Where the data below has the string "atom", return the whole line.

*MATERIAL PROVIDED*.
::::::::

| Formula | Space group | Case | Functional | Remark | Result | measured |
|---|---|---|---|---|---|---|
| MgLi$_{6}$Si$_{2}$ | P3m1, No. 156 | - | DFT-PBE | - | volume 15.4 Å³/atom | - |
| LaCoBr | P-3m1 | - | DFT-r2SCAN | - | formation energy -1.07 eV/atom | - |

::::::::

*EXPECTED ANSWER*.
| MgLi$_{6}$Si$_{2}$ | P3m1, No. 156 | - | DFT-PBE | - | volume 15.4 Å³/atom | - |
| LaCoBr | P-3m1 | - | DFT-r2SCAN | - | formation energy -1.07 eV/atom | - |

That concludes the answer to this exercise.